GOAL OF THE EXERCISE.
List every person mentioned by name in the article about the interview with Sunderland's interim CEO, giving each full name once.

___ TEXT SECTION

When I got back from the Chelsea game, I just couldn’t get enough of The Lads.
Still buzzing, still replaying moments in my head;goals, the celebrations, the noise, the sheer joy of it all, so I did what most of us do. I started scrolling. Highlights. Clips. More highlights. More clips. Then I stumbled across something different:an interview with Tom Burwell, Sunderland’s interim CEO, on The Business of Sport.
I’d never come across the channel before but was drawn in immediately. If you’ve got an hour
to spare, I’d strongly recommend giving it a watch, as although it isn’t really about football, it tells you an awful lot about Sunderland AFC.
Burwell only joined the Sunderland board in January as a non-executive director before stepping into the role of interim CEO.
He isn’t a ‘traditional’ football executive who’s worked his way around clubs. His background spans elite sport and commercial partnerships, including Formula One, Emirates Airlines and Ultimate Rugby Sevens. He’a also closely associated with Kyril Louis-Dreyfus and Juan Sartori through BIA Sports Group.
What struck me most wasn’t any individual revelation — it was the language.
Listening to Burwell, it felt like he was talking about something Sunderland supporters have been told exists elsewhere in football but have often struggled to see at their own club: a vision, a strategy and a plan. More importantly, it felt like he was describing a club where everybody is starting to work from the same blueprint.
Burwell talks about Sunderland behaving and operating like a big club. He talks about identity, structure and long-term thinking. He talks about planning rather than reacting, and one line in particular stood out:
Sunderland is a big club, should behave like a big club, should operate like a big club, and is now in a position where it can begin to plan like a big club.

______
___ DATASET EXCERPTS

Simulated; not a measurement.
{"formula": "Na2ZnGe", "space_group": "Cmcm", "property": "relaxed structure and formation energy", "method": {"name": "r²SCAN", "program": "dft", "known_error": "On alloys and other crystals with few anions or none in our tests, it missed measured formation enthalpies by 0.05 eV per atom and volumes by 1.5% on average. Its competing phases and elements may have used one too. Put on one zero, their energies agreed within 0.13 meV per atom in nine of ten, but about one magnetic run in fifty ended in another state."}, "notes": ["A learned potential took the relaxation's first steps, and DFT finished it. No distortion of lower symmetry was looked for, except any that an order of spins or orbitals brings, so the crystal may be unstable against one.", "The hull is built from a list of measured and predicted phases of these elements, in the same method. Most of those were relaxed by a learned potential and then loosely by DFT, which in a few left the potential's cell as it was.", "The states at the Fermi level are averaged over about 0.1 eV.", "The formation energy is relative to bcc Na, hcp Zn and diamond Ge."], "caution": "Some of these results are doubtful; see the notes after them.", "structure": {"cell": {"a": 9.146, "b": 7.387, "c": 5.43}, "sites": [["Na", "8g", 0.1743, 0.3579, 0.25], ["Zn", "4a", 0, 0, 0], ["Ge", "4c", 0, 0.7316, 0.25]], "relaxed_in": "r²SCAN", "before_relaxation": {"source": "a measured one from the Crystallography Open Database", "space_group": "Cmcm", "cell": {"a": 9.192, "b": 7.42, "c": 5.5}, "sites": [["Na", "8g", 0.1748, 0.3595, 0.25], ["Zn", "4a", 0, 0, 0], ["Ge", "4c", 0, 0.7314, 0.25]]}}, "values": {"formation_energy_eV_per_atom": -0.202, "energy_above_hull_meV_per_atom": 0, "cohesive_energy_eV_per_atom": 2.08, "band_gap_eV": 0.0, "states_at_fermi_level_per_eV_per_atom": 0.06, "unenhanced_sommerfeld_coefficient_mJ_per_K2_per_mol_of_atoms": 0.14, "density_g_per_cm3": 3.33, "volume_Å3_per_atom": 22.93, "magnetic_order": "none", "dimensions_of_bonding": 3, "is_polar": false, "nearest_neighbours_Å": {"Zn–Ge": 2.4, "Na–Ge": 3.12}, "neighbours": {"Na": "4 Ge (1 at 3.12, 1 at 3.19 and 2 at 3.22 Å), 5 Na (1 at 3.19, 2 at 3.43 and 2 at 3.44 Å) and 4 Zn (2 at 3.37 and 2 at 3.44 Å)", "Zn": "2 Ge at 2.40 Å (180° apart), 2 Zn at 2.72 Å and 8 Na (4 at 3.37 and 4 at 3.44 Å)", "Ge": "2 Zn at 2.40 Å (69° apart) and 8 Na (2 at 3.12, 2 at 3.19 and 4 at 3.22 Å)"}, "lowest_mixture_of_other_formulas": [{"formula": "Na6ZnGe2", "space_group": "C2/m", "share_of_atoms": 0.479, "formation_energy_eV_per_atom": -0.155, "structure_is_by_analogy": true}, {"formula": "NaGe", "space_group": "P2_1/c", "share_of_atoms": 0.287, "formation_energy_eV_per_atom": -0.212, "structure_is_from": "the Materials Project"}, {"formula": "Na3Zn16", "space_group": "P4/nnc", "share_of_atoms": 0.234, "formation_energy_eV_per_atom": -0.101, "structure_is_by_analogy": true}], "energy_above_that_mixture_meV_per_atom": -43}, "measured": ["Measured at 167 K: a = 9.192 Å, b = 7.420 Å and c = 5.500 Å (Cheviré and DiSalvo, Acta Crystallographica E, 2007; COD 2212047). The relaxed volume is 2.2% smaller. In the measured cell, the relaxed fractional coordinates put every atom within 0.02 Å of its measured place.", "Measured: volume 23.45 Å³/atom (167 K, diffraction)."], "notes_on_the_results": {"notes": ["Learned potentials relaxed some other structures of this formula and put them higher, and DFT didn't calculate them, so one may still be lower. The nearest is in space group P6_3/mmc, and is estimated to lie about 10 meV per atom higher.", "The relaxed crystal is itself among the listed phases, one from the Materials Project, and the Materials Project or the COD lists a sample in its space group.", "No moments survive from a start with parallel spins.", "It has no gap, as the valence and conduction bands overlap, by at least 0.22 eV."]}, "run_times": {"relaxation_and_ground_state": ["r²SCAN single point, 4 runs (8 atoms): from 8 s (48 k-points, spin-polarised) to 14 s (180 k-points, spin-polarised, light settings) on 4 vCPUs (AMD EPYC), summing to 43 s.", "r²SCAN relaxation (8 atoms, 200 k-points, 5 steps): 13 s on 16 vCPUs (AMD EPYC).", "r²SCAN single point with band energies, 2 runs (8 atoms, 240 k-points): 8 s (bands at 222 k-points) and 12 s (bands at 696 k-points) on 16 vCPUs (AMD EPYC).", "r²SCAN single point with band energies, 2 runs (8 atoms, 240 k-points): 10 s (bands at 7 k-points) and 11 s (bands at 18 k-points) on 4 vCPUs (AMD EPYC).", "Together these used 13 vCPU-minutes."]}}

______
___ DATASET EXCERPTS

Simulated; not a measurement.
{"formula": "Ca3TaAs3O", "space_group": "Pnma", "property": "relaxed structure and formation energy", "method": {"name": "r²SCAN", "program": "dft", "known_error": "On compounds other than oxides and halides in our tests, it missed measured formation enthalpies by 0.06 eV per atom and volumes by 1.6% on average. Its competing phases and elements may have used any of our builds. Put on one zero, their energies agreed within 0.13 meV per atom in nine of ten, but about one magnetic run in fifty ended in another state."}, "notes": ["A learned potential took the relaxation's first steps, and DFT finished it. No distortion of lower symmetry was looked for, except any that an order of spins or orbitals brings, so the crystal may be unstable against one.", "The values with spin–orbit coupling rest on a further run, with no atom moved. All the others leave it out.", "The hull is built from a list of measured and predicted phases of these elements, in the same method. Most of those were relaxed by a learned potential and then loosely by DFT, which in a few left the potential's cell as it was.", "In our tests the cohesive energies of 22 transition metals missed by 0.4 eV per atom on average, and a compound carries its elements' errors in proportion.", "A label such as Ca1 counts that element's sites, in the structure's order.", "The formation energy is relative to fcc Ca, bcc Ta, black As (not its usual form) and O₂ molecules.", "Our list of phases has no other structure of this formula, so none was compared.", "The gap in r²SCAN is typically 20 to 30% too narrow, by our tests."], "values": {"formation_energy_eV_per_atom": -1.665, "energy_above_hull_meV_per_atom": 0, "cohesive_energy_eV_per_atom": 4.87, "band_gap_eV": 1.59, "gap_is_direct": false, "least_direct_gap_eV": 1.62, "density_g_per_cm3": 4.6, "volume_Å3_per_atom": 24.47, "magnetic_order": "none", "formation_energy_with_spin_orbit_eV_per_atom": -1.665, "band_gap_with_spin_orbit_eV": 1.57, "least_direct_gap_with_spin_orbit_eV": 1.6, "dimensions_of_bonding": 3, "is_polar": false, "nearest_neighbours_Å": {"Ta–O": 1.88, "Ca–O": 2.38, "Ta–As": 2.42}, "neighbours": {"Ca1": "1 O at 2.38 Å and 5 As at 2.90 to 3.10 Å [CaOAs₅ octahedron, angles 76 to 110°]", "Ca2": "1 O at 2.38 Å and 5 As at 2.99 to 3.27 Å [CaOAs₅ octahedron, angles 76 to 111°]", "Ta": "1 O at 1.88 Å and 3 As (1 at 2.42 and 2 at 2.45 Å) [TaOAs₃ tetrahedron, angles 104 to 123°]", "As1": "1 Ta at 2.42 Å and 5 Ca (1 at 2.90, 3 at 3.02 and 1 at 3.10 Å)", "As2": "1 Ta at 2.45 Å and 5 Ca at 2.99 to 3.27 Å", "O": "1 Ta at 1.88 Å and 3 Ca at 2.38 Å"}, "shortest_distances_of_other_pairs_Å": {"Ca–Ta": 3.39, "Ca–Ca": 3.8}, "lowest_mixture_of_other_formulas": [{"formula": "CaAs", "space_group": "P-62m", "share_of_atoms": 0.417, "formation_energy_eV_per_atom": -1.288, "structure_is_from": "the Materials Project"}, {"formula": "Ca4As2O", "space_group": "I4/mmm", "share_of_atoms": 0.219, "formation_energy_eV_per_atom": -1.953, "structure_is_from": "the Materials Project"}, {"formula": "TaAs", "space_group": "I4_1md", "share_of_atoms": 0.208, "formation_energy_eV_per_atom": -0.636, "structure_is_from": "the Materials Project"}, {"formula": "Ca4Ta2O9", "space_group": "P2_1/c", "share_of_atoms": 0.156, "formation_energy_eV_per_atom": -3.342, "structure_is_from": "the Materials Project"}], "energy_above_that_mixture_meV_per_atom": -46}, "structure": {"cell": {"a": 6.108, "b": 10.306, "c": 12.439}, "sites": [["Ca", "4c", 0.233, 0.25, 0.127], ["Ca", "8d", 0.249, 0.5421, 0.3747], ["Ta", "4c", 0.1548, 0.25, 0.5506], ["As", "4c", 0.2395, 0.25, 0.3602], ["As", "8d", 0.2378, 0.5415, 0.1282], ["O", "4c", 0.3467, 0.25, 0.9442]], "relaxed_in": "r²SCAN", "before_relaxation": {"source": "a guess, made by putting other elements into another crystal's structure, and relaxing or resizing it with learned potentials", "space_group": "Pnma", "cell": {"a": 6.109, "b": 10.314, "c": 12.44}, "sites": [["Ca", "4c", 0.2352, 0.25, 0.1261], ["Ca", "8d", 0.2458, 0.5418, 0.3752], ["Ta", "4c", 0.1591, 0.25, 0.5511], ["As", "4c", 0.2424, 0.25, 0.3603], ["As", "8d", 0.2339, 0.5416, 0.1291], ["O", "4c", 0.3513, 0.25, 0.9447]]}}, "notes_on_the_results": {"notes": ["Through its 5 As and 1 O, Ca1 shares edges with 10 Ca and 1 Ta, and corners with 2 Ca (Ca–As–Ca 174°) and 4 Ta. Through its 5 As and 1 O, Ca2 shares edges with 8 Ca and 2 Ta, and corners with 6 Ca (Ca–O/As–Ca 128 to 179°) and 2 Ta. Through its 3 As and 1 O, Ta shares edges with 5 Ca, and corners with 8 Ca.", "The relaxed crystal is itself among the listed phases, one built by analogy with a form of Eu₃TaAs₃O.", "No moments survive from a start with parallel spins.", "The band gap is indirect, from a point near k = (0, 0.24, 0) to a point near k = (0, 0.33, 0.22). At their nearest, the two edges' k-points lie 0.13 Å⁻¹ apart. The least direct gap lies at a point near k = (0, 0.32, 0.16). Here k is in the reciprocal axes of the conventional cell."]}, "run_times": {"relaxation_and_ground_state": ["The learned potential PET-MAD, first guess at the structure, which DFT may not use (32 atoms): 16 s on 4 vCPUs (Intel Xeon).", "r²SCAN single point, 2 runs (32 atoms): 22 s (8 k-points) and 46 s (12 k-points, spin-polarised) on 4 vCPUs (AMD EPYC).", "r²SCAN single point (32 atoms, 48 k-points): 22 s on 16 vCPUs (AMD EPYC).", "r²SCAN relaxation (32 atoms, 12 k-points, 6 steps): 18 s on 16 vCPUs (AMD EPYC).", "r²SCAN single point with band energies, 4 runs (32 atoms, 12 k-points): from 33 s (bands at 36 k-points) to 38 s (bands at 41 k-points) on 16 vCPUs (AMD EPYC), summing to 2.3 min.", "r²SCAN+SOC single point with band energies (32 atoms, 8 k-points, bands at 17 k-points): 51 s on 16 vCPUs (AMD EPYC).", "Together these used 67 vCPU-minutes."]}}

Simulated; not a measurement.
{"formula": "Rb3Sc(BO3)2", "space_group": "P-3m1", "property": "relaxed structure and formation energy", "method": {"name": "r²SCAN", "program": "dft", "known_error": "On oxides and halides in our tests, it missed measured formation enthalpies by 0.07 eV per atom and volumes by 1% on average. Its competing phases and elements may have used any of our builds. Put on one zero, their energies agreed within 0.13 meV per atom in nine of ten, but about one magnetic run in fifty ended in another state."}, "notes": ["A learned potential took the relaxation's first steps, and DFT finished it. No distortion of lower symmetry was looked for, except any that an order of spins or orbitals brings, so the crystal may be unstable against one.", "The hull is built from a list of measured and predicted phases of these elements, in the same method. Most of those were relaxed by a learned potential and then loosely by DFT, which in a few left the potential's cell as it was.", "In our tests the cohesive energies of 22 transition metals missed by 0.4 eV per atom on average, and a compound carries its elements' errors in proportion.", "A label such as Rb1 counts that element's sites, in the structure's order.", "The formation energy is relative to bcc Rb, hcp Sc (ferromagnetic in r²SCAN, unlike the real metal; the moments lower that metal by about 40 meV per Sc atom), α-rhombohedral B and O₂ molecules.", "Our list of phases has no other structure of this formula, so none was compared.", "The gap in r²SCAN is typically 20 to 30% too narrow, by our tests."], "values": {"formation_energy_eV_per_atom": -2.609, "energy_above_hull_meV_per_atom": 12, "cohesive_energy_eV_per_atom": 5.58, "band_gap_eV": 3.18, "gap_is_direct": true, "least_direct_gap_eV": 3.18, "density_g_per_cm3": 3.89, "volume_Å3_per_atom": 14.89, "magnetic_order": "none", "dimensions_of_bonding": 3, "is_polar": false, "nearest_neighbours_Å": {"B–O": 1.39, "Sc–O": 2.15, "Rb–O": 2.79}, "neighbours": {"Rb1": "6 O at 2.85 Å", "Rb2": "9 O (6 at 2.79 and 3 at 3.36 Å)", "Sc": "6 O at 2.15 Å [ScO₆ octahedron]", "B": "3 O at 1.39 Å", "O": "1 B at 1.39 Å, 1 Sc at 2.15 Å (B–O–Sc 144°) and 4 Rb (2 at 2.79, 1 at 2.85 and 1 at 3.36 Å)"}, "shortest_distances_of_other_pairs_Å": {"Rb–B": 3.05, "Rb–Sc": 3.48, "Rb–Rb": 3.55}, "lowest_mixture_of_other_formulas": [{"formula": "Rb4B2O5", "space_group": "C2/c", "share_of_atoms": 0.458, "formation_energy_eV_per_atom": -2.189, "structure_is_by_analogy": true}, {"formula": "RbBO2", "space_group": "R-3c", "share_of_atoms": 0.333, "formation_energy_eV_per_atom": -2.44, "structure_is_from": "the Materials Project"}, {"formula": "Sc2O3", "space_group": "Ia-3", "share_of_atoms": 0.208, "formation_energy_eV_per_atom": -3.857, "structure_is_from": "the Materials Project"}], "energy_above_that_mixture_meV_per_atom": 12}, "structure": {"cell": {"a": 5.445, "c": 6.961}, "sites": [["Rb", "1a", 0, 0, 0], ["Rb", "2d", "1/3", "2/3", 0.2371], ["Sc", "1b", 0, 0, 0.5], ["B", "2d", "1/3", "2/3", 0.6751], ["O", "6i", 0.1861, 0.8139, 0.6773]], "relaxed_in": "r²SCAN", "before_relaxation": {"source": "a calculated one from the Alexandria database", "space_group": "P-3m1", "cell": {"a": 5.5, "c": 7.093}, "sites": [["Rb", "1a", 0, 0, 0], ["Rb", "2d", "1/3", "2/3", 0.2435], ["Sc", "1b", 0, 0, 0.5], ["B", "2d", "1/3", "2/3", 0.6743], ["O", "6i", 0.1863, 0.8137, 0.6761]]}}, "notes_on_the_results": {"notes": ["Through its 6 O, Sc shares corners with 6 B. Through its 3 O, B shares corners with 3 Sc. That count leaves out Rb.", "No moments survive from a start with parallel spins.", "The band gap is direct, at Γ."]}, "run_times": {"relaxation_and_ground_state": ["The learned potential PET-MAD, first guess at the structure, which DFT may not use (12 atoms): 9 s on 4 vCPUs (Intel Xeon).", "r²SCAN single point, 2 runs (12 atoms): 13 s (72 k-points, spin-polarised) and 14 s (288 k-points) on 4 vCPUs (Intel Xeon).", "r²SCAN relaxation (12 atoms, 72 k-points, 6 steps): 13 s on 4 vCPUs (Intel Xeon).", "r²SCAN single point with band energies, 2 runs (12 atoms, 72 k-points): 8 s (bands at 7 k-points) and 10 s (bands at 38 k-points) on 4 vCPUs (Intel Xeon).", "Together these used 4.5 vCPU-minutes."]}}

______
___ DATASET EXCERPTS

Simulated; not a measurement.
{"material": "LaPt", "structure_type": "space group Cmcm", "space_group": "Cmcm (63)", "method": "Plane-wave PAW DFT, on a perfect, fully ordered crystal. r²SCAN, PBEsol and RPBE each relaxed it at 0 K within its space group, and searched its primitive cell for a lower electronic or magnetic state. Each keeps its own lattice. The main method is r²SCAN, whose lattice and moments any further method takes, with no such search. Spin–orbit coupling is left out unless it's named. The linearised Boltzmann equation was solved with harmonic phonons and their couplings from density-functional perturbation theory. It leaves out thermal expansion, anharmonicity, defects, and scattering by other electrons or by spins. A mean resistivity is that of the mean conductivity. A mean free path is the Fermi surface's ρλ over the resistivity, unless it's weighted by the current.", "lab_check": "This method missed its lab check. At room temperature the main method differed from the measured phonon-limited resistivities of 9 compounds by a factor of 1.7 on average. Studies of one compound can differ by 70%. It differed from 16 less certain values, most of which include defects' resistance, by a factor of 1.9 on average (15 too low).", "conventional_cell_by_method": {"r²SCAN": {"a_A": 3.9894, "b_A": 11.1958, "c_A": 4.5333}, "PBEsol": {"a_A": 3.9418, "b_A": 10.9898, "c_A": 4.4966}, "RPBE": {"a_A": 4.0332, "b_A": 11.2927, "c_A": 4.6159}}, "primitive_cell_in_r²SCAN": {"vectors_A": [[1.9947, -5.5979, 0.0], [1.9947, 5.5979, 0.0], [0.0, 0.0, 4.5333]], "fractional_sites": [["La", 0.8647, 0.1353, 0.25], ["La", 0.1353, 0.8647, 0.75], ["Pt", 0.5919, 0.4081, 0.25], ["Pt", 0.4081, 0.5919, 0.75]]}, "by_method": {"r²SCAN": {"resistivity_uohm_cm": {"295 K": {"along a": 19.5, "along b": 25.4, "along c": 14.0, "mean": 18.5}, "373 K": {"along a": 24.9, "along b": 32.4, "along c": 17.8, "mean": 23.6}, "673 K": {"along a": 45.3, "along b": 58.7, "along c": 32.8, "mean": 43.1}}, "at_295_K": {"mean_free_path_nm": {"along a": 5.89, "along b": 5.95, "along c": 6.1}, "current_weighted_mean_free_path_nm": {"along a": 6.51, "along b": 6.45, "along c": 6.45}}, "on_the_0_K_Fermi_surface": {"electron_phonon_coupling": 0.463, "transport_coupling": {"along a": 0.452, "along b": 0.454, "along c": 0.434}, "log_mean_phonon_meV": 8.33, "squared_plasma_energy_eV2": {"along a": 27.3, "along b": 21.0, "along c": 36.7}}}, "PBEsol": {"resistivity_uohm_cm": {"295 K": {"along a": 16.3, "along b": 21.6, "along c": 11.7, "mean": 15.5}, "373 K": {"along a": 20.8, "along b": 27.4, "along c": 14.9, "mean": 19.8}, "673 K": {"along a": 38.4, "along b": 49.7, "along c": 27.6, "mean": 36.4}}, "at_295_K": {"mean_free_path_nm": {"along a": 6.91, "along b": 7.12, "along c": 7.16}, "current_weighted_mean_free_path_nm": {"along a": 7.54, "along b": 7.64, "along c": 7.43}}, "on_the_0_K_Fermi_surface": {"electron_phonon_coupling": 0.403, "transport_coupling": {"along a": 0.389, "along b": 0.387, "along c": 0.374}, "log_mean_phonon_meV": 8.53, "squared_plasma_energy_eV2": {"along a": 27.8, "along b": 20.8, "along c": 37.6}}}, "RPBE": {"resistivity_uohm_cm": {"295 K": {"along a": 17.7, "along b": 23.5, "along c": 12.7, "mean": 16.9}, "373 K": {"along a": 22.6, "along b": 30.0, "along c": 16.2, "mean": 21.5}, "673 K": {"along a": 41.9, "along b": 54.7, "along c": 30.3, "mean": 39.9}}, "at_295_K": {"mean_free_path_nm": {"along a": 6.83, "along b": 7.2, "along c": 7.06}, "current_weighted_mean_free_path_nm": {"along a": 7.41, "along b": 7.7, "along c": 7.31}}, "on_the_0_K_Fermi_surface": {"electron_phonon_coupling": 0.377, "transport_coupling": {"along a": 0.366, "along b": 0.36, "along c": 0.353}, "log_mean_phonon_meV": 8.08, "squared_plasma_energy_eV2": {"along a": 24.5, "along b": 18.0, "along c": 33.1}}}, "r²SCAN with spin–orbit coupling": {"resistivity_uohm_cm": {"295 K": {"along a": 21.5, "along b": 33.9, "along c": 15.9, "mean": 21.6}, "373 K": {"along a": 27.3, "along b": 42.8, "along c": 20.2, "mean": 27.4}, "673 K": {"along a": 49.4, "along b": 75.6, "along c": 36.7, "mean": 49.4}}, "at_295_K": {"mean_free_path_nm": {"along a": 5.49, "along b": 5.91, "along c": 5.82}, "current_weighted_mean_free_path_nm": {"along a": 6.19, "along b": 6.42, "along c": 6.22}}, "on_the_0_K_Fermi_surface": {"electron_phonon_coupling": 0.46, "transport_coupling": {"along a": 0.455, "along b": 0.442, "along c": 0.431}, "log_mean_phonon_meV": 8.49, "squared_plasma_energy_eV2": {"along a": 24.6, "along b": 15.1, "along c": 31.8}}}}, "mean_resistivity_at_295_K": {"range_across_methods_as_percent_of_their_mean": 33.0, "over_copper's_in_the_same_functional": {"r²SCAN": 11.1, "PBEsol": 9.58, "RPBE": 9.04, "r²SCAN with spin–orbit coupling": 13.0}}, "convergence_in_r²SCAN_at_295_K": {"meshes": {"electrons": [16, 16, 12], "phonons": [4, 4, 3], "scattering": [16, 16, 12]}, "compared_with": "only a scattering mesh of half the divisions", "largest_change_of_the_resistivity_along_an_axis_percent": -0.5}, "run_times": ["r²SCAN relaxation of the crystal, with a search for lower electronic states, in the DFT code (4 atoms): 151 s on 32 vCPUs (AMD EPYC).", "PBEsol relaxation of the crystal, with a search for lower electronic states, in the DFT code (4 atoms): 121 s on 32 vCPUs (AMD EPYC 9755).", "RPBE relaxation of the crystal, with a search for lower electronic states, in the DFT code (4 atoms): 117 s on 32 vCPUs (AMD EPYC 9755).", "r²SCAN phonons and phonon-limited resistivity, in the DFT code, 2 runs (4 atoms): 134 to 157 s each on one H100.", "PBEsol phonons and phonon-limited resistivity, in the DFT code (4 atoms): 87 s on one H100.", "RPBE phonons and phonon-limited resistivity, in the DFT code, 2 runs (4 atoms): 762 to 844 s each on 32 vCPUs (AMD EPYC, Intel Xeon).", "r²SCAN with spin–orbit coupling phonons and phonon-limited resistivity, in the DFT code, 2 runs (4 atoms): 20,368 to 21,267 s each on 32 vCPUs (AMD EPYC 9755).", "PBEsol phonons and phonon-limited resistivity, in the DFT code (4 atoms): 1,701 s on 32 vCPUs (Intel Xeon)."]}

______

RESULT OF THIS EXERCISE.
Tom Burwell
Kyril Louis-Dreyfus
Juan Sartori